The names of these kids – Jack, John, Jade, Duwayne, Jesse and Jayden – are barely even mentioned. Their killings at the hands of the monstrous Mick Philpott are simply weapons to be used in a three-year onslaught against the welfare state.

Earlier this week, I cautioned that the lessons to be learnt from this atrocity were few: that Philpott represented only himself, much as Harold Shipman was an isolated monster who said nothing about other doctors. I anticipated that the enemies of the welfare state would attempt to capitalise on this horror; I confess I did not prepare myself for the sheer depravity of what would come next. It began with the Daily Mail front page: “Vile product of welfare UK”. Other pundits followed suit, to be joined by George Osborne and David Cameron himself.
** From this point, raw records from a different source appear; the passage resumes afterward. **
Compound; Space group; Case; Method; Remark; Result; experiment
Al4As3Sb; #8; -; RPBE+D3; doubtful: it includes the strain energy of another functional's geometry; formation enthalpy -0.37 eV atom⁻¹; -
Sn2SSe3; #164; -1% isotropic strain within the (0001) plane; PBE+D3(BJ); -; m_e* 0.29 mₑ; -
Ti4CN3; #221; -; PET-OMat-S (machine-learned potential); -; formation enthalpy -1.58 eV atom⁻¹; -
AlRu2Nb; #123; -1.2% uniaxial strain parallel to [100]; MACE-MPA-0 (machine-learned potential); -; "E_strain 2.287 meV atom⁻¹; σ_uniaxial (tensile > 0) -4.149 GPa"; -
BiSbSTe2; -; sheet; PBE; doubtful; E_vac − E_CBM 5.41 eV; -
W3NbSe8; #187; -; GFN1-xTB (tight binding); -; "elastic constant C33 88.14 GPa; elastic constant C44 9.64 GPa; Poisson's ratio (Hill) 0.272"; -
MoWS2Se2; #6; +1.5% isotropic strain within the (001) plane; PBE0@PBE; -; computed E_g 1.77 eV; MoWS2Se2 (alloy, P63/mmc): optical gap 1.74 eV (nanostructure, UV-Vis absorbance)
ScNbO4 (scandium orthoniobate); #14; -; PET-OMat-S (machine-learned potential); -; "VRH shear modulus G 92.99 GPa; VRH-averaged elastic modulus E 240.1 GPa"; -
Sc4Te2Se; #166; -; PBEsol; -; mean density of states in a window of roughly ±0.2 eV centred on E_F 0.987 states/eV per atom; -
FeO (iron monoxide); #225; initial symmetry R-3m; BLYP; -; "mean density of states in a window of roughly ±0.2 eV centred on E_F 0.650 states/eV per atom; average Fermi velocity 3.077 10⁵ m/s; spin polarisation in the vicinity of the Fermi level -98.95 %; maximum site-projected spin moment 3.600 Bohr magnetons"; ordered moment 4.03 μB (for Fe, for the composition Fe₀.₉₉O, at 8 K, by neutron diffraction, on a powder)
In2NaSr; #225; -0.8% uniaxial strain parallel to [110]; PET-OMat-S (machine-learned potential); -; "E_strain 0.168 meV atom⁻¹; σ_uniaxial (tensile > 0) -0.221 GPa"; -
wurtzite MgSe; P63mc; -; HSEsol; -; computed E_g 3.53 eV; MgSe (zinc blende, F-43m): band gap 4.05 eV (300 K)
Simulation summary

TaMo7 in Im-3m / PBEsol / isotropic Poisson ratio (VRH): 0.295 / longitudinal wave velocity of the polycrystalline aggregate: 6.265 km/s / polycrystalline transverse sound velocity: 3.379 km/s / ΘD (elastic): 449.6 K
Cu1 Pt6 Sb1 in Fm-3m, #225 / PBEsol / isotropic Poisson ratio (VRH): 0.378 / longitudinal wave velocity of the polycrystalline aggregate: 4.191 km/s / polycrystalline transverse sound velocity: 1.859 km/s / ΘD (elastic): 251.9 K
half-Heusler TiIrSb / r2SCAN / isotropic Poisson ratio (VRH): 0.318 / longitudinal wave velocity of the polycrystalline aggregate: 5.084 km/s / polycrystalline transverse sound velocity: 2.628 km/s / ΘD (elastic): 326.7 K
Au1 La2 Si1 in Pmmm, #47 / PBEsol / isotropic Poisson ratio (VRH): 0.362 / longitudinal wave velocity of the polycrystalline aggregate: 3.429 km/s / polycrystalline transverse sound velocity: 1.592 km/s / ΘD (elastic): 183.0 K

[r2SCAN+rVV10] Na5Li4Bi5S12 (space group P3m1): net magnetization = 0.00 μ_B/atom
[r2SCAN] Tl3PrTe4 (space group R-3m): density = 7.44 g/cc, DOS at the Fermi level = 0.278 per eV per atom
[r2SCAN+rVV10] MnNiSn (space group F-43m): DOS at the Fermi level = 0.59 per eV per atom
[r2SCAN] BaPd3Ga2 (space group Imma), spin polarization neglected: formation energy from the elements = -0.78 eV per atom
[r2SCAN] Cs2Li3In3O7 (space group P31m): calculated energy band gap = 2.69 eV
[r2SCAN] LiEuBr3 (space group Pnma): volume per atom = 26.8 Å³ per atom
[r2SCAN+U+rVV10] NiVOF5 (space group P-1): density = 4.01 g/cc, ΔE vs. competing phases = -10 meV/atom
[r2SCAN+U] MnCrO(PO4) (space group C2/c): volume per atom = 11.2 Å³ per atom
[r2SCANh] ordered K0.5Na0.5NO3 (space group R3), spin polarization neglected: formation energy from the elements = -1.00 eV per atom
[r2SCAN] ordered Cs0.75Li0.25Pb (space group Cmcm): formation energy from the elements = -0.38 eV per atom
[PBE] B11 TiAu (space group P4/nmm): volume per atom = 17.1 Å³ per atom [experiment: TiAu (Pm-3m): volume 17.23 Å³/atom (diffraction)]
[r2SCAN+rVV10] Tl2WF6 (space group I4/mmm) (remark: the magnetic order is undecided): maximum local moment m_max = 0.88 Bohr magnetons, μ_0M_s = 0.15 T, E(lowest non-FM order) − E(FM) = 0.0 meV per magnetic atom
Computed values

Crystal; Symmetry; expt.; Functional; Result
LiAgPuO₄; Imma; -; DFT (r2SCAN); "hole effective mass along the b axis 2.2 m₀; effective hole mass along the crystallographic c axis 5.5 m₀; effective hole mass parallel to a 6.5 m₀"
Fr₂S₃; Cmc2₁; -; r2SCAN+rVV10; "effective hole mass along the crystallographic c axis 4.8 m₀; effective hole mass parallel to a 6.2 m₀; hole effective mass along the b axis 16 m₀"
Sr₂CoO₃Cl; P2₁/m; -; r2SCAN+U; "hole effective mass along the b axis 0.87 m₀; effective hole mass parallel to a 2.6 m₀"
C₁₀H₁₂N₂O₈S₂; P1̄; -; r2SCAN+rVV10; hole effective mass at 14° from [11̄1] 44 m₀
CsRbMnBr4; P21/m; -; r2SCAN+U+rVV10; "hole effective mass along the b axis 0.47 m₀; effective hole mass parallel to a 14 m₀"
BaMnO₂At; Cmcm; -; r2SCAN+U+rVV10; "effective hole mass parallel to a 0.59 m₀; effective hole mass along the crystallographic c axis 0.77 m₀; hole effective mass along the b axis 12 m₀"
K(O2)4; P1; -; DFT (r2SCAN); "hole mass mh at 14° off the b-axis 5.6 m₀; hole effective mass mh* at 8° from [001] 21 m₀"
K₂Nd₂PaSe₆; C2/m; -; r2SCAN+rVV10; hole eff. mass (2° from a) 36 m₀
C₁₆H₈F₆; C2/c; -; r2SCAN+rVV10; "hole effective mass at 13° from the a* axis 7.0 m₀; hole effective mass mh* at 13° from [001] 15 m₀"
BaCa₂F₈; C2/m; -; DFT (r2SCAN); "hole effective mass along the b axis 2.5 m₀; mh at 13° to the (001) plane normal 13 m₀; hole eff. mass (13° from a) 16 m₀"
NdH₂Br; R3̄m; -; r2SCAN+rVV10; effective hole mass parallel to the ab plane 0.19 m₀
Ga2Te3; P21/c; Ga2Te3 (α, cubic, F-43m): hole mass = 0.23 m_e; r2SCAN+rVV10; "hole eff. mass (5° from a) 0.28 m₀; hole effective mass along the b axis 2.0 m₀; mh at 5° to the (001) plane normal 4.1 m₀"
CuZn₂AlS₄; I4̄2m; -; DFT (r2SCAN); "effective hole mass parallel to the ab plane 1.8 m₀; effective hole mass along the crystallographic c axis 1.2 m₀"
CaBiPuO₆; P3̄1c; -; DFT (r2SCAN); "effective hole mass parallel to the ab plane 3.5 m₀; effective hole mass along the crystallographic c axis 9.1 m₀"
CaCoB₁₄; Imma; -; DFT (r2SCAN); "hole effective mass along the b axis 2.1 m₀; effective hole mass parallel to a 2.4 m₀; effective hole mass along the crystallographic c axis 3.0 m₀"
CdGaON; Pca2₁; -; DFT (r2SCAN); "effective hole mass along the crystallographic c axis 1.1 m₀; effective hole mass parallel to a 1.2 m₀; hole effective mass along the b axis 3.8 m₀"
CuInO(PO₄); Pnma; -; DFT (r2SCAN); "hole effective mass along the b axis 4.0 m₀; effective hole mass along the crystallographic c axis 4.8 m₀; effective hole mass parallel to a 16 m₀"
Na₃EuTi₂Nb₂O₁₂; P1; -; DFT (r2SCAN); "hole effective mass at 3° from [11̄0] 7.0 m₀; hole effective mass at 14° from [110] 11 m₀; hole effective mass mh* at 14° from [001] 15 m₀"
KLiCuBr₄; P1̄; -; r2SCAN+rVV10; "hole effective mass at 6° from [011̄] 3.8 m₀; hole effective mass at 19° from [111] 7.3 m₀; hole eff. mass (16° from a) 15 m₀"
Cs₂CeAsS₃Cl₂; Pnma; -; r2SCAN+rVV10; hole effective mass along the b axis 29 m₀
SrRhF₅; C2/c; -; DFT (r2SCAN); "effective hole mass along the crystallographic c axis 3.0 m₀; hole effective mass along a* 29 m₀; hole effective mass along the b axis 40 m₀"
hexagonal Mg₃BN₃; -; -; DFT (r2SCAN); effective hole mass parallel to the ab plane 2.2 m₀
TmSeF; Pnma; -; DFT (r2SCAN); "hole effective mass along the b axis 0.35 m₀; effective hole mass parallel to a 1.1 m₀; effective hole mass along the crystallographic c axis 2.9 m₀"
Rb3Al2Bi3; Cmcm; -; r2SCAN+rVV10; "effective hole mass along the crystallographic c axis 0.24 m₀; hole effective mass along the b axis 0.80 m₀; effective hole mass parallel to a 2.9 m₀"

* CsCl-type TiAl: TPSS N(E) within ~0.2 eV of EF 1.084 states/eV per atom, mean Fermi velocity ⟨vF⟩ 2.827 10⁵ m/s
* B20 NiSi (P213): SCAN N(E) within ~0.2 eV of EF 0.325 states/eV per atom
* trigonal MgCdZn₂S₄ (P3m1), 40% unlike-species pairs, P3m1 ordering: r2SCAN meta-GGA lattice parameter along the a axis 3.936 Å, unit-cell parameter c 12.96 Å, density 3.779 g cm⁻³, average nearest-neighbor distance 2.376 Å
* In2GaAsSb2 (Imm2), +2.25% uniaxial strain along [010], other dimensions held: DFT (PBE) E_strain 3.825 meV per atom, σ (uniaxial, tension positive) 1.710 GPa
* rhombohedral Al₇P₂As₅ (R3m): DFT-LDA (remark: doubtful: it includes the strain energy of another functional's geometry) heat of formation -0.5 eV/atom
* cubic PbSb (Fm-3m): WC (remark: doubtful: the k-mesh, or the interpolation on it, may be too coarse) N(E) within ~0.2 eV of EF 0.666 states/eV per atom, mean Fermi velocity ⟨vF⟩ 11.98 10⁵ m/s
* rhombohedral SbInSeTe₂ (R3m): PBE+D3(BJ) heat of formation -0.3 eV/atom
* orthorhombic InOF (Fddd), +2.25% shear, axes [100] and [010]: DFT (PBEsol) average nearest-neighbor distance 2.141 Å, minimum distance from F to its nearest neighbors 2.132 Å, longest F–neighbour distance in the first coordination sphere 2.143 Å
* monoclinic WMo₂S₄Se₂ (Cm), ε_[010] = +0.75%, uniaxial: DFT-LDA calculated direct band gap 1.255 eV
* MgHgTe2 (R3m): DFT (PBEsol) heat of formation -0.5 eV/atom
* monoclinic TiSnS₂Se₂ (Pm): PBE+D3(BJ) volume per atom 22 Å3/atom
* rhombohedral SnSi₄C₅ (R3m), under uniaxial strain of +1.6% in the [0001] direction, other dimensions fixed: DFT (PBE) reciprocal of the direction-averaged inverse hole effective mass 0.596 m₀, E_strain 4.222 meV per atom, σ (uniaxial, tension positive) 7.302 GPa
* tetragonal Rb₂ScAgBr₆ (I4/mmm): TPSS calculated energy gap 2.9 eV
* monoclinic TaNb₃P₄ (C2), ε_[100] = +2.25%, uniaxial: r2SCAN meta-GGA E_strain 9.192 meV per atom, σ (uniaxial, tension positive) 8.258 GPa
* rhombohedral SrFe₂HfO₆ (R32): DFT (PBE) N(E) within ~0.2 eV of EF 0.455 states/eV per atom, spin polarization ratio near the Fermi energy -63.34 %, largest on-site spin moment 2.781 μ_B
* orthorhombic ZrSi₂O₆ (C222), at a pressure of 8 GPa: DFT (PBEsol) volume per atom 16 Å3/atom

Formula & Space group & Theory & Result \\
\hline
Mg$_{2}$MnAs$_{2}$ & P$\bar{3}$m1, trigonal & r2SCAN & cell volume per atom 21 A^3/atom \\
Ca3AsCl3 & Pm-3m & HSE06 & theoretical bandgap 2.8 eV \\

First-principles data

HSE06 predicts that Ta3Ni5Sb5 (No. 5) has a calculated band gap of 0.76 eV. HSE06 gives InGa2S4 (No. 44) a calculated band gap of 2.74 eV. r2SCAN predicts that CsNi2Ge2 (I4/mmm) has a calculated band gap of 0.00 eV. HSE06 gives anti-Ruddlesden-Popper Sr4P2O (No. 139) a calculated band gap of 1.92 eV. HSE06 with spin-orbit coupling predicts that Na2TaNbO4 (No. 51) has a calculated band gap of 2.31 eV. r2SCAN+rVV10 predicts that Ta2MoSi6 (No. 21) has a calculated band gap of 0.00 eV. r2SCAN+rVV10 predicts that CsMnO4 (caesium permanganate) (No. 62) has a calculated band gap of 2.38 eV. r2SCAN predicts that Zn2InAlAs2S2 (No. 4) has a calculated band gap of 1.42 eV. r2SCAN predicts that Ba2PdGaO2 (No. 129) has a calculated band gap of 0.00 eV. HSE06 gives KGeTaO5 (No. 33) a calculated band gap of 5.68 eV. r2SCANh gives Rb11Hg(COS)(OCN)11 (P1) a calculated band gap of 3.78 eV. HSE06 gives LiMgBeInTe4 (No. 82) a calculated band gap of 2.52 eV. HSE06 gives FeAl2VO6 (No. 146) a calculated band gap of 2.50 eV. HSE06 predicts that BiHfTaO6 (No. 149) has a calculated band gap of 3.60 eV. r2SCAN gives Ti8N5 (No. 25) (spin polarization neglected) a calculated band gap of 0.00 eV. r2SCAN+rVV10 gives Li3In7P8 (No. 119) a calculated band gap of 1.02 eV.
ZnGeSb2 (space group P-4m2), sheet, 1 layer
functional: vdW-DF-cx
E_vac − E_F: 4.27 eV

CdNa2Si (space group F-43m), (1 1 0) facet, 9.9 Å film
functional: PBE
E_vac − E_F: 2.70 eV

rutile VO2 (space group P42/mnm), (100) surface, 11.3 Å film
functional: PBEsol
E_vac − E_F: 5.77 eV
experiment: VO2 (P21/c): work function = 4.81 eV

ordered Mg0.75Cd0.25, (0001) film, about 10 Å thick, with Pd for the outermost Cd
functional: WC
E_vac − E_F: 3.49 eV

Ni3Fe, (111) film, about 8 Å thick, with Pt for the outermost Ni
functional: optB88-vdW
E_vac − E_F: 5.63 eV

GaYMg (space group P-62m), (10-10) facet, 18.5 Å film
functional: PBEsol
E_vac − E_F: 3.24 eV

rock-salt YN, (1 1 0) facet, 5.2 Å film
functional: PBEsol
E_vac − E_F: 2.85 eV

Sb, (0001) film, about 11 Å thick, with Bi for the outermost Sb
functional: PBEsol
remark: doubtful
E_vac − E_F: 4.03 eV

IrRu (space group P-6m2), (11-20) facet, 6.8 Å film
functional: PBEsol
E_vac − E_F: 4.72 eV

HfVS4 (space group P2/c), sheet, 2 layers
functional: PBE+D3(BJ)
E_vac − E_F: 5.81 eV

PdFeSi4 (space group R-3m), (11-20) facet, 7.5 Å film
functional: LDA
E_vac − E_F: 4.99 eV

CoPtOSe (space group R3m), (11-20) facet, 6.1 Å film
functional: PBE
E_vac − E_F: 4.92 eV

Cs₂PbPuO₆ (C2/m) by r2SCAN shifted to the HSE06 gap → refractive index extrapolated to infinite wavelength 2.46, ε_inf 6.04, RI at 589 nm 2.88, Δn (long-wavelength limit) 0.129, Δn at 589 nm 0.359, photon energy hν at the 1 per micron onset of direct absorption 1.69 eV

This is what we have learnt. Those who have attempted to capitalise on these six deaths have proved themselves to lack basic decency and humanity. A three-year crusade to demonise unemployed and disabled people has culminated in the attempt to represent this lone monster as emblematic of the entire welfare state. Driven in part by the political spinner Lynton Crosby, the Tory strategy to win the next election is clear: turn large sections of the country against each other.

But there is light, too. I spent a lot of time in TV studios this week, trying to fight this tide of poison. I pointed out that, given most of the benefits money he received were tax credits – that is in-work benefits – from the women he abused, the case said nothing about “welfare dependency”; that the welfare state is made up of millions of pensioners, parents who receive child benefit, low-paid workers who receive tax credits, disabled people and those thrown out of work. And the response was overwhelmingly positive.

Tragedies like this have to be removed from public debate. And the separate discussion over the welfare state can be turned around. Let’s talk about reducing welfare spending by stopping subsidising landlords and badly paying bosses. The Labour leadership need to take note. Abandon this to the Tories and lose; or take them on, and you can turn this issue around.